Fetch huge mysql table

gujodm · April 7, 2019, 2:13pm

Hi, I was wondering if some can suggest me a smart way for fetch a huge mysql table from Database Table connection reader node.

Maybe there is a good workaround for fetch a specific chunk of row per time?

Thanks in advance.

quaeler · April 7, 2019, 2:43pm

Please search the forum for “fetch size”

gujodm · April 7, 2019, 2:46pm

Thanks @quaeler for the reply,

you mean something like: Dknime.database.fetchsize=XXXX?

quaeler · April 7, 2019, 2:50pm

Ya - if you add a larger specification to your knime.ini file and then start KNIME, it will attempt to pull that many rows in each fetch transaction.
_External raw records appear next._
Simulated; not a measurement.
{"formula": "Co2(CO3)Cl2", "space_group": "P2_1/m", "property": "magnetic ordering temperature, exchange couplings and magnons", "method": {"name": "r²SCAN+U+rVV10 (U = 2.3 eV on Co) fit to collinear orders' energies, with a classical Monte Carlo", "program": "The DFT code and UppASD 6.0.2", "known_error": "On oxides and fluorides with a U it was mostly too low, and came within a quarter of the measured ordering temperature for 7 of 9 in our first test but only 1 of 11 in a second, where it gave 0.1 to 2 times the measured one, and it was far too high for a ferromagnetic iodide."}, "notes": ["These values belong to the calculated collinear order, which may well not be the real one, and another order would have others.", "The couplings are from the energies of collinear orders, with the relaxed crystal held. 28 runs were made, in cells of up to 32 atoms. The k-meshes have 20 to 40 points.", "The model leaves out anisotropy, which can hold a collinear order against a small gain.", "The Curie–Weiss temperature is much rougher than an ordering temperature, and can have the wrong sign where couplings compete.", "A coupling's neighbours are the number of such pairs that an atom of its first site has, on average.", "With the same couplings, quantum spins S would have mean-field and Curie–Weiss temperatures (S + 1)/S times as large as these classical ones.", "With a U the couplings and magnons may still be too strong. Classical spins order too low, which can hide that in the temperature.", "An element's sites are numbered as they come in the structure.", "The remaining notes are on the crystal's structure and ground state.", "In our tests on oxides, the gap in r²SCAN with a U missed measured ones by 0.5 eV on average, and was about as often too wide as too narrow.", "r²SCAN+U+rVV10 can choose the wrong magnetic order, or give one to a crystal that really has none."], "caution": "Some of these results are doubtful; see the notes after them.", "values": {"neel_temperature_K": null, "mean_field_temperature_K": null, "curie_weiss_temperature_K": -11, "model_keeps_the_order": false, "magnon_bandwidth_meV": null, "mean_spins_with_what_they_induce_μB": {"Co1": 3.0, "Co2": 3.0}, "chief_couplings": [{"pair": "Co1–Co1", "distance_Å": 2.97, "neighbours": 2, "spins": "parallel", "J_meV": 1.85}, {"pair": "Co1–Co1", "distance_Å": 4.76, "neighbours": 2, "spins": "opposed", "J_meV": 0.11}, {"pair": "Co1–Co1", "distance_Å": 5.61, "neighbours": 4, "spins": "opposed", "J_meV": -1.31}, {"pair": "Co1–Co2", "distance_Å": 3.26, "neighbours": 2, "spins": "parallel", "J_meV": 1.71}, {"pair": "Co1–Co2", "distance_Å": 4.03, "neighbours": 2, "spins": "opposed", "J_meV": 0.3}, {"pair": "Co1–Co2", "distance_Å": 5.32, "neighbours": 2, "spins": "parallel", "J_meV": -0.28}, {"pair": "Co1–Co2", "distance_Å": 6.09, "neighbours": 2, "spins": "opposed", "J_meV": 0.04}, {"pair": "Co1–Co2", "distance_Å": 7.4, "neighbours": 2, "spins": "opposed", "J_meV": -0.22}, {"pair": "Co2–Co2", "distance_Å": 4.76, "neighbours": 2, "spins": "opposed", "J_meV": -4.13}, {"pair": "Co2–Co2", "distance_Å": 5.08, "neighbours": 2, "spins": "opposed", "J_meV": -0.14}, {"pair": "Co2–Co2", "distance_Å": 5.57, "neighbours": 2, "spins": "opposed", "J_meV": -0.06}, {"pair": "Co2–Co2", "distance_Å": 5.95, "neighbours": 2, "spins": "parallel", "J_meV": -0.86}]}, "structure": {"cell": {"a": 4.761, "b": 5.947, "c": 8.343, "beta": 101.28}, "sites": [["Co", "2a", 0, 0, 0], ["Co", "2e", 0.2815, 0.25, 0.7213], ["C", "2e", 0.5553, 0.25, 0.1334], ["O", "2e", 0.2796, 0.25, 0.0954], ["O", "4f", 0.3058, 0.5631, 0.8528], ["Cl", "2e", 0.244, 0.25, 0.4575], ["Cl", "2e", 0.8056, 0.25, 0.7801]], "relaxed_in": "r²SCAN+U+rVV10 (U = 2.3 eV on Co)", "starting_structure": "a calculated one from the Open Quantum Materials Database"}, "ground_state": {"method": "r²SCAN+U+rVV10", "program": "dft", "energy_above_hull_meV_per_atom": 163, "magnetic_order": "antiferromagnetic"}, "notes_on_the_results": {"notes": ["They are fitted to E = −Σ J e·e over pairs of unit vectors, so a positive J favours parallel spins. There are 16 couplings, out to 7.4 Å, which take in those of longer bonds. Of the couplings, 4 are too small to tell from none, and taken as none. The fit has no separate term for one bond within that reach, at 7.10 Å, so its coupling is either missing or taken in by others. The fit misses the energies by 0.02 meV per spin, where those energies span 9.9 meV per spin.", "All of one atom's couplings add up to: Co1 +11.4, Co2 +9.58 meV. In such a sum each counts as positive where it favours this order. In the model, parallel spins lie 6.6 meV per spin above this order, with the structure held.", "Cooled in UppASD, the model ends in a spiral or canted state, 0.08 meV per spin below this order. That gain is 1.5% of the cooled state's energy. In that state the Co1–Co2 pairs at 3.26 Å that are parallel in this order have a mean cosine of +0.78, and the Co2–Co2 pairs at 5.95 Å that are parallel in this order have a mean cosine of −0.04.", "In a classical Monte Carlo (UppASD) the cooled state orders at 25 K, against 41 K in mean field. Since that state isn't the collinear order that was calculated, neither of its temperatures is given as a value.", "The remaining notes are on the crystal's structure and ground state.", "Started from a learned potential's guess instead, DFT relaxes the crystal into another form, with space group P2_1/m and 14.49 Å³ per atom, which is 6 meV per atom lower.", "Another structure of this formula, one from OQMD in space group P2_1/m too, with much the same sites, lies 6 meV per atom below the crystal."]}, "run_times": {"this_property": ["r²SCAN+U+rVV10 single point, 26 runs (spin-polarised): from 7 s (32 atoms, 24 k-points) to 46 s (32 atoms, 3×3×3 k-mesh) on 16 vCPUs, summing to 9.9 min.", "r²SCAN+U+rVV10 single point, 2 runs (16 atoms, 40 k-points, spin-polarised): 29 s each on 4 vCPUs (Intel Xeon).", "UppASD, classical Heisenberg Monte Carlo temperature scan with the model's ground state (8 spins and 72 couplings per cell, supercells of some thousands of spins): 32 s on 16 vCPUs (AMD EPYC).", "Together these used 2.8 vCPU-hours."]}}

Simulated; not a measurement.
{"formula": "MgPdTeO6", "space_group": "P-31c", "property": "Seebeck coefficient against doping and temperature", "of": {"carriers": "holes"}, "method": {"name": "Boltzmann equation at a constant relaxation time, on r²SCAN's bands with spin–orbit coupling", "program": "The DFT code and BoltzTraP2 26.3.1", "known_error": "In our only tests with gaps over 1 eV in r²SCAN, on three oxides and TiCoSb, whose gaps reach 2.2 eV, it fell short of all 14 measured coefficients, typically by a third."}, "notes": ["BoltzTraP2 interpolated the bands from 150 k-points that symmetry leaves distinct, and misses further points near the edges by about 2 meV.", "Each mass is that of one parabolic band with as many holes and the same conductivity or Seebeck coefficient.", "The values without an axis are for grains of all orientations side by side.", "While one sign of carrier conducts, the coefficient depends on how the relaxation time changes with energy, and not on its length. The second set of values has scattering in proportion to the density of states, which in doped crystals missed measurements by more, nearly always falling short, and sometimes had the wrong sign.", "Doping only moves the Fermi level in the static crystal's bands, which is crude at 10²¹ per cm³. Phonon drag and polarons are left out, and whether the crystal can be so doped or so heated isn't calculated.", "The remaining notes are on the crystal's structure and ground state.", "In our tests on compounds of Rh, Ir, Pd, Pt or Au with oxygen or a halogen, the gap in r²SCAN was typically 30 to 50% narrower than HSE06's, which may itself be too wide."], "caution": "Some of these results are doubtful; see the notes after them.", "structure": {"cell": {"a": 5.081, "c": 9.034}, "sites": [["Mg", "2b", 0, 0, 0], ["Pd", "2c", "1/3", "2/3", 0.25], ["Te", "2d", "2/3", "1/3", 0.25], ["O", "12i", 0.0089, 0.3551, 0.6326]], "relaxed_in": "r²SCAN", "starting_structure": "a calculated one from the Alexandria database"}, "values": {"net_doping_per_cm3": [1e+18, 1e+19, 1e+20, 1e+21], "seebeck_coefficient_microvolt_per_K": {"300 K": [784, 585, 387, 190], "600 K": [828, 630, 431, 231], "900 K": [850, 652, 453, 253]}, "seebeck_coefficient_with_scattering_by_density_of_states_microvolt_per_K": {"300 K": [769, 571, 373, 178], "600 K": [818, 620, 421, 222], "900 K": [843, 645, 446, 246]}, "seebeck_coefficient_by_axis_microvolt_per_K": {"a": {"300 K": [786, 588, 390, 193], "600 K": [836, 638, 439, 239], "900 K": [857, 658, 460, 260]}, "c": {"300 K": [781, 582, 384, 188], "600 K": [821, 622, 424, 222], "900 K": [844, 645, 447, 246]}}, "conductivity_over_relaxation_time_1e18_per_ohm_m_s": {"300 K": [0.0082, 0.082, 0.82, 8.2], "600 K": [0.0074, 0.074, 0.74, 7.2], "900 K": [0.0063, 0.063, 0.63, 6.1]}, "conductivity_over_relaxation_time_by_axis_1e18_per_ohm_m_s": {"a": {"300 K": [0.0058, 0.058, 0.58, 5.8], "600 K": [0.0055, 0.055, 0.54, 5.4], "900 K": [0.0048, 0.048, 0.48, 4.7]}, "c": {"300 K": [0.013, 0.13, 1.3, 13], "600 K": [0.011, 0.11, 1.1, 11], "900 K": [0.0093, 0.093, 0.93, 8.9]}}, "fermi_level_below_the_valence_band_top_eV": {"300 K": [-0.18, -0.12, -0.06, 0.01], "600 K": [-0.4, -0.28, -0.16, -0.03], "900 K": [-0.64, -0.46, -0.28, -0.09]}, "conductivity_mass_in_electron_masses": {"300 K": [3.5, 3.5, 3.5, 3.5], "600 K": [3.8, 3.8, 3.8, 3.9], "900 K": [4.5, 4.5, 4.5, 4.6]}, "seebeck_mass_in_electron_masses": {"300 K": [9.4, 9.4, 9.4, 8.8], "600 K": [6.7, 6.7, 6.6, 6.2], "900 K": [5.3, 5.3, 5.3, 5.0]}, "highest_power_factor_over_relaxation_time_1e10_W_per_m_K2_s": {"300 K": 30, "600 K": 39, "900 K": 39}, "doping_at_that_power_factor_per_cm3": {"300 K": 1e+21, "600 K": 1e+21, "900 K": 1e+21}, "seebeck_coefficient_at_that_power_factor_microvolt_per_K": {"300 K": 190, "600 K": 231, "900 K": 253}, "gap_of_these_bands_eV": 2.08}, "ground_state": {"method": "r²SCAN", "program": "dft", "energy_above_hull_meV_per_atom": 0, "magnetic_order": "none"}, "notes_on_the_results": {"notes": ["The bands have a gap of 2.08 eV, against a gap of 2.08 eV without spin–orbit coupling.", "Within 0.3 eV of their top, the valence bands have maxima at a point near k = (0.56, −0.13, 0.4) (2 valleys), at a point near k = (0.67, −0.33, 0.38) (2 valleys, 0.05 eV lower), at M (3 valleys, 0.19 eV lower) and at a point near k = (0.44, 0.12, 0.08) (6 valleys, 0.27 eV lower). Here k is in the reciprocal axes of the conventional cell. Valleys with a barrier of under 15 meV between them count as one.", "The highest power factor is sought among the dopings of 10¹⁷ to 10²¹ per cm³ that give the coefficient the carriers' own sign, and leave the Fermi level within 0.5 eV of the gap. At 300, 600 and 900 K it is still rising at one of those limits."]}, "run_times": {"this_property": ["r²SCAN+SOC single point with band energies, 2 runs (18 atoms, 48 k-points): 19 s (bands at 35 k-points) and 42 s (bands at 151 k-points) on 16 vCPUs (AMD EPYC).", "BoltzTraP2, band interpolation and Boltzmann transport (18 atoms, 12 bands, 150 irreducible k-points): 5 s on 4 vCPUs (AMD EPYC).", "BoltzTraP2, band interpolation and search for valleys (18 atoms, 12 bands, 150 irreducible k-points): 3 s on 4 vCPUs (AMD EPYC).", "Together these used 17 vCPU-minutes."]}}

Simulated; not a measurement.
{"formula": "Hf2ZrPt4Sb4", "space_group": "I-42m", "property": "lattice thermal conductivity", "of": {"temperature_K": 600}, "method": {"name": "the phonons' Boltzmann equation with three-phonon, four-phonon and isotope scattering, and wave-like tunnelling between branches, on forces from r²SCAN", "program": "The DFT code, phono3py 4.13 and FourPhonon 1.3, with our own scripts for the force constants", "known_error": "In our test of r²SCAN near 300 K on 44 crystals that are bonded in three dimensions, it lay typically 13% above single crystals' measured values and 50% above polycrystals', and one in ten was off by a factor of 2."}, "notes": ["Hf and Zr are ordered here on sites with like surroundings, over which a real sample may mix them at random. The conductivity is the ordered model's. Scattering by disorder is left out, so the disordered alloy's may be several times lower, above all where it mixes unlike masses.", "The conductivity is a mean over directions, for the perfect lattice as it is at 0 K, whether or not that survives to this temperature.", "The force constants were fitted to the forces in 126 randomly displaced supercells, with Born charges found by perturbation theory with r²SCAN.", "The strongest bonds set the cubic forces' share, which says little of a loosely held atom.", "The carriers' medians are weighted by the heat that each mode carries, and that of the free path needn't be the product of the other two. These medians follow whichever modes still carry the heat, so more scattering can raise them.", "Branches are counted from the lowest at each wavevector.", "The phonons' mesh has 810 wavevectors, and a listed mode's share of the heat is that of all its equivalent wavevectors together. The modes nearest Γ also stand for the longer waves that the mesh misses, so their shares, and those of the lowest frequencies, depend on the mesh.", "Tunnelling between branches is in the conductivity, and is left out of the shares of the heat and of the medians.", "An element's sites are numbered in the order in which the structure lists them.", "Wavevectors q are in the reciprocal axes of the conventional cell.", "The values leave out spin–orbit coupling.", "The remaining notes are on the crystal's structure and ground state.", "The gap in r²SCAN is typically 20 to 30% too narrow, by our tests.", "With spin–orbit coupling a gap in r²SCAN is usually too narrow, so it needn't be nearer the real one than the gap without."], "values": {"conductivity_W_per_m_K": 4.0, "conductivity_by_axis_W_per_m_K": {"a": 4.1, "b": 4.1, "c": 3.7}, "isotopically_pure_conductivity_W_per_m_K": 4.0, "conductivity_in_100_nm_grains_W_per_m_K": 2.5, "conductivity_by_axis_within_one_100_nm_grain_W_per_m_K": {"a": 2.6, "b": 2.6, "c": 2.2}, "frequency_below_which_heat_is_carried_in_100_nm_grains_cm-1": {"50%": 52, "90%": 124}, "percent_of_heat_by_the_lowest_three_branches_in_100_nm_grains": 71, "lattice_thermal_diffusivity_mm2_per_s": 2.2, "isochoric_heat_capacity_MJ_per_m3_K": 1.78, "heat_carriers": {"median_free_path_nm": 47, "median_speed_km_per_s": 2.0, "median_lifetime_ps": 18, "percent_of_heat_capacity_that_carries_half_the_heat": 0.96}, "frequency_below_which_heat_is_carried_cm-1": {"50%": 40, "90%": 90}, "percent_of_heat_by_frequency_cm-1": {"0 to 20": 17, "20 to 40": 32, "40 to 60": 25, "60 to 80": 12, "80 to 100": 6, "100 to 120": 2, "120 to 140": 3, "over 140": 4}, "percent_of_heat_by_branch": {"1": 30, "2": 24, "3": 27, "4": 3, "5": 2, "6": 2, "7 to 33": 11}, "modes_that_carry_the_most_heat": [{"branch": 3, "at": "q = (1/9, 0, 0)", "equivalent_wavevectors": 4, "frequency_cm-1": 23, "speed_km_per_s": 4.0, "lifetime_ps": 68, "percent_of_heat": 4.2}, {"branch": 3, "at": "q = (1/9, 0, 1/5)", "equivalent_wavevectors": 8, "frequency_cm-1": 33, "speed_km_per_s": 4.0, "lifetime_ps": 36, "percent_of_heat": 3.7}, {"branch": 1, "at": "q = (1/9, 0, 1/5)", "equivalent_wavevectors": 8, "frequency_cm-1": 15, "speed_km_per_s": 1.9, "lifetime_ps": 150, "percent_of_heat": 3.6}, {"branch": 1, "at": "q = (1/9, 0, 0)", "equivalent_wavevectors": 4, "frequency_cm-1": 13, "speed_km_per_s": 2.3, "lifetime_ps": 150, "percent_of_heat": 3.0}, {"branch": 3, "at": "q = (0, 0, 1/5)", "equivalent_wavevectors": 2, "frequency_cm-1": 21, "speed_km_per_s": 3.9, "lifetime_ps": 88, "percent_of_heat": 2.4}, {"branch": 2, "at": "q = (1/9, 0, 0)", "equivalent_wavevectors": 4, "frequency_cm-1": 14, "speed_km_per_s": 2.4, "lifetime_ps": 110, "percent_of_heat": 2.4}, {"branch": 2, "at": "q = (1/9, 0, 1/5)", "equivalent_wavevectors": 8, "frequency_cm-1": 19, "speed_km_per_s": 2.3, "lifetime_ps": 60, "percent_of_heat": 2.1}, {"branch": 2, "at": "q = (1/9, 1/9, 1/5)", "equivalent_wavevectors": 8, "frequency_cm-1": 20, "speed_km_per_s": 2.1, "lifetime_ps": 70, "percent_of_heat": 1.8}], "heat_capacity_weighted_anharmonic_linewidth_percent_of_frequency": 1.1, "cubic_forces_at_classical_thermal_displacements_percent_of_harmonic": 21, "four_phonon_percent_of_heat_carrying_phonons_scattering": 6, "tunnelling_percent_of_conductivity": 3}, "structure": {"cell": {"a": 6.371, "c": 12.482}, "sites": [["Hf", "4d", 0, 0.5, 0.25], ["Zr", "2a", 0, 0, 0], ["Pt", "8i", 0.2358, 0.2358, 0.1321], ["Sb", "4c", 0, 0.5, 0], ["Sb", "4e", 0, 0, 0.2662]], "relaxed_in": "r²SCAN", "starting_structure": "a calculated one from the Open Quantum Materials Database"}, "ground_state": {"method": "r²SCAN", "program": "dft", "energy_above_hull_meV_per_atom": 0, "magnetic_order": "none"}, "notes_on_the_results": {"notes": ["The conductivity would be 7% higher without four-phonon scattering, and unchanged in the relaxation-time approximation.", "Our own correction for the longest sound waves, which phono3py's mesh samples poorly, gives 12% of the conductivity.", "The grains' walls are taken to scatter every phonon. The conductivity in grains includes 0.12 W/(m K) of tunnelling, which was calculated again with the walls' scattering added to the modes' widths. The values by axis within one grain include tunnelling.", "Tunnelling isn't calculated again for the mean values without four-phonon scattering and with one isotope of each element, but is held at 0.12 W/(m K).", "By the fitted force constants, the lowest optical mode at Γ is 92 cm⁻¹, with 61% of its kinetic energy on Pt and 29% on Sb (24% on Sb1); and the lowest mode of the waves that double the cell, at the zone-boundary point q = (0, 0, 1), is 49 cm⁻¹, moving the atoms mostly perpendicular to c, with 47% of its kinetic energy on Pt, 29% on Hf and 24% on Sb (16% on Sb2). A mode can be low because its atoms are heavy, so these shares needn't show which atom is held most loosely.", "A separate calculation of its harmonic spectrum, by frozen waves, found no imaginary mode at its own wavevectors."]}, "run_times": {"this_property": ["Drawing of randomly displaced supercells: 1 s on 4 vCPUs (AMD EPYC).", "r²SCAN single point, 118 runs: from 12 s (33 atoms, 12 k-points) to 47 s (55 atoms, 16 k-points) on 16 vCPUs (AMD EPYC), summing to 44 min.", "r²SCAN single point, 12 runs (33 atoms, 9 k-points): 23 to 34 s each on 4 vCPUs (AMD EPYC), summing to 5.8 min.", "r²SCAN DFPT permittivity and Born charges with their ground state (11 atoms, 75 k-points, further k-points of its own for the field's response): 55 s on 16 vCPUs (AMD EPYC).", "phono3py and FourPhonon, phonon Boltzmann transport with three-phonon scattering and randomly sampled four-phonon processes, after a fit of force constants to given forces (11 atoms, 810 three-phonon q-points): 2.9 min on 16 vCPUs (AMD EPYC).", "Together these used 13 vCPU-hours."]}}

qqilihq · April 7, 2019, 2:59pm

It’d be helpful to know what you’re actually doing with the data. Do you really need all of it in a table at once? Otherwise: Could you just page/stream over portions?

– Philipp

gujodm · April 7, 2019, 3:29pm

Hi @qqilihq, yeah, also page/stream would be good. More or less the point is that I don’t want to fail by querying all the data together in 1 time. Can you show me an example of workflow for query per page or chunk as workaround?

Cause the problem occurs when I try to process data (let’s say 5 mln of data) from Database table selector to Database connection table reader nodes.

qqilihq · April 7, 2019, 3:57pm

Sorry, I don’t have any WF which I could publicly share, but I did something similar a while ago and the concept was to build the DB query dynamically within a Flow Variable and pass it to the corresponding Database Query node. Depending on your data, the query could be e.g. as simple as

SELECT * FROM table 
ORDER BY id 
LIMIT $$OFFSET$$, 100

Use e.g. a loop and update $$OFFSET$$ within each iteration, break the loop when there’s no more data. Process all the data within the loop and do not return it (elsewise there’ll obviously be no benefit, as you’ll end up with a huge table nonetheless).

However, you say …

don’t want to fail by querying all the data together in 1 time

I’m not sure I understand correctly, but if you have very strict atomicity constraints, this approach is probably not the right one, as you’ll obviously be doing multiple queries in sequence.

Still, I’m not sure whether this is going in the right direction and for giving better advice, it would be necessary to understand what kind of operations you’re actually doing with that data.